Park area 3: The western portion of the park is less developed. To get there, turn left at the stop sign then find parking, mostly along the roadway. There you will look for unmaintained gravel and sand roads to the beach. This area is mostly occupied by kite-boarders, so the beach is full of the activity of launching and retrieving kite gear, and is a great place to observe the process.

Note: swimmers have the right of way at all times, so the swim areas have buoy lines to keep out ocean sport enthusiasts and equipment.


Swimming & family day-use:
Located within the park are 3 rope-marked swimming areas protected from kite and sail use. Swimming is an often overlooked use of this park because of its popularity as a premier kite-boarding, windsurfing and surfing spot, and even when the park looks busy, the swim areas are often uncrowded. Shallow, sandy and reef-less swimming coves are the calmest water parts of the beach front, great for family play and leisure swims. Though the weather is often windy in the afternoon, swim areas are naturally sheltered, and the views from the beach are fantastic.

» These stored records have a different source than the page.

Computed values

With DFT-r2SCAN, we obtain for Cu3CoY8S4 in Cm, No. 8 a volume of 21 Å³ per atom.
With DFT-PBEsol, we obtain for chalcopyrite silver indium selenide in I-42d, No. 122 a volume of 27 Å³ per atom. Measurements on it find a volume of 27.27 Å³/atom (diffraction).
Calculations on TiV2Mn in Immm with DFT-PBEsol yield a volume of 13 Å³ per atom.
Calculations on TiHfSi2O8 in Immm, No. 71 with DFT-PBEsol yield a volume of 10 Å³ per atom.
With DFT-r2SCAN, we obtain for BiSrNa in P-62m, No. 189 a volume of 34 Å³ per atom.
Calculations on MoTi3Ge8 in Pm, No. 6 with DFT-PBEsol yield a volume of 16 Å³ per atom.
Calculations on BiSnIn in F-43m, No. 216 with DFT-r2SCAN yield a volume of 34 Å³ per atom.
Calculations on Cu4LuYO8 in I-4, No. 82 with DFT-r2SCAN yield a volume of 11 Å³ per atom.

Calculated properties

| formula | symmetry | method | remark | mean electron effective mass [electron masses] |
|---|---|---|---|---|
| C₆H₇N₃O₃ | P2₁/c | rVV10 | doubtful | 4.51 |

| formula | space group | system | observed | theory | volume [Å³/atom] |
|---|---|---|---|---|---|
| LaThN2 | R-3m | - | - | r²SCAN | 17.9 |
| Ca<sub>2</sub>Sn<sub>3</sub>O<sub>8</sub> | C2/m | non-spin-polarized | - | r²SCAN+rVV10 | 13.7 |
| ZrCl<sub>2</sub> | P6<sub>3</sub>/mmc | - | ZrCl2 (R3m): volume 21.33 Å³/atom (diffraction) | HSE06+D3 | 20.4 |
| HfSnS<sub>3</sub> | Pnma | - | volume 23.42 Å³/atom (diffraction) | HSE06+D3 | 22.4 |
| Ti6Ge5 | Ibam | - | volume 16.00 Å³/atom (diffraction) | r²SCAN | 15.9 |
| Sr<sub>3</sub>Ga<sub>2</sub>O<sub>6</sub> | R-3 | - | - | r²SCANh | 16.1 |
| Sc4Zn | C2/m | - | - | r²SCAN | 22.6 |
| LuAG (Lu<sub>3</sub>Al<sub>5</sub>O<sub>12</sub>) | - | - | - | r²SCAN0 | 10.4 |
| KSn3As3 | Pnma | - | - | r²SCAN+rVV10 | 29.0 |
| CaCu<sub>2</sub>Ga<sub>2</sub> | I4/mmm | - | - | r²SCAN | 17.6 |
| TaMo7 | Immm | - | - | r²SCAN | 15.9 |
| Ag2IrF6 | C2/m | - | - | r²SCAN | 14.8 |
| Sc<sub>2</sub>Zr<sub>3</sub>N<sub>4</sub> | P-3m1 | - | - | GGA-PBEsol | 12.8 |
| Ba<sub>5</sub>In<sub>6</sub>O<sub>14</sub> | Cmc2<sub>1</sub> | - | - | r²SCAN | 19.2 |
| La4As3Se | Cmmm | - | - | r²SCAN | 29.4 |
| CsTlPb | Cm | - | - | r²SCAN | 44.8 |
| Pd<sub>5</sub>Al<sub>2</sub> | Cccm | - | - | r²SCAN | 14.7 |
| Nb<sub>3</sub>Mo<sub>3</sub>Al<sub>2</sub> | R32 | - | - | revTPSS | 16.0 |
| TiOSe | P2<sub>1</sub>3 | - | - | r²SCAN | 14.3 |
| Ac<sub>3</sub>Cu<sub>2</sub>Si<sub>4</sub> | C2/m | - | - | r²SCAN | 23.4 |
| full-Heusler Co<sub>2</sub>MnAl | - | - | - | r²SCAN | 11.3 |
| Cu<sub>3</sub>InTe<sub>4</sub> | P-4m2 | - | - | r²SCAN | 27.5 |
| La<sub>3</sub>HgO<sub>2</sub> | C2/m | - | - | r²SCAN | 26.8 |
| Cd<sub>5</sub>SeS<sub>4</sub> | R3m | - | - | r²SCAN | 26.1 |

In the lab, MgSiO3 (enstatite, Pbca) shows a band gap of 8.8 eV (300 K, normal-incidence specular reflectance). With HSE06, we obtain for high-temperature clinoenstatite (magnesium metasilicate) a computed Eg^dir of 6.73 eV. With HSE06, we obtain for monoclinic SbP₃O₉ in Cc, monoclinic a computed Eg^dir of 6.12 eV, a computed Eg^SOC of 5.98 eV, a density of 3.01 g/cm³ and a formation energy ΔEcp relative to the most competing phases of -10 meV atom⁻¹. With HSE06, we obtain for monoclinic GaBeCuSe₃ in Cc, monoclinic a computed Eg^dir of 2.11 eV, a density of 5.16 g/cm³ and a formation energy ΔEcp relative to the most competing phases of 27 meV atom⁻¹. With r2SCAN, we obtain for Ca2BiVO6 in Cmc21 a computed Eg^dir of 3.31 eV.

- CoRhSi (P4/nmm, No. 129): r²SCAN largest spin moment within a sphere 1.54 μB
- CrTaO4 (Cmmm, No. 65): r2SCAN+U largest spin moment within a sphere 2.45 μB
- Gd2Mn2O5S2 (I4/mmm, No. 139): r²SCAN largest spin moment within a sphere 6.89 μB
- RbYFeBr6 (C2, No. 5): r2SCAN+U+rVV10 largest spin moment within a sphere 3.66 μB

compound & symmetry & method & remark & formation energy referenced to the Cmmm phases of MgAgO$_2$ and MgAuO$_2$ [meV atom⁻¹] \\
\hline
AgAuMg$_2$O$_4$ & No. 65 & PBEsol & doubtful: two programs disagree under PBEsol & 10.10 \\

Computed values

NiCuAl2 intermetallic (Fm-3m) was studied in r²SCAN+rVV10, where its ΔEf equals -0.46 eV per atom.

Kanaha is a very well-known spot in the Hawaiian islands for windsurfing. On both high-surf and no-surf days the panorama is filled with sails because the winds here are so reliable. People travel from around the world to practice and sail here. On any given afternoon grassy area adjacent to the ocean is an international melting pot for the sport. The most popular launch site and place to find your bearings as a visiting sailboarder is to turn right at the stop sign and then look for the 3rd entrance to the park on the left. 50 yards into the park there is a public restroom and the launch is about 50 yards to the left of it on the ocean side. The lifeguard stand is at the first entrance to the park, and adjacent to the canoe pavilion on the ocean front. windsurfing access point is by the lifeguard tower. If you are a new visitor to the park, you may want to visit with the lifeguards for a quick orientation and a wealth of valuable information.

Kite Boarding:
This new and exciting sport has taken fast hold in terms of popularity on Maui. The western end (to the left at the STOP on Alamaha St.) of the beach is now commonly referred to as Kite Beach. After STOP, take first available turn to the right (towards the ocean) into a dirt road, of which there are many, most of them leading to the beach.

Surfing (winter or northerly swells only):
The outer reef is about a mile off-shore and it is quite a paddle to get out there. Once out, you have your choice of more advanced-skill outer waves or smaller, but still powerful, re-forming waves closer in, a great spot for advanced beginners. Powerful waves and currents are not friendly to complete beginners.

Stand-Up Paddling (SUP):
Kanaha beach park has become a popular spot for this new sport in the last few years, and SUPers are now competing with surfers for the waves or gracefully sliding across the bay on no-swell mornings before the winds stir the water up.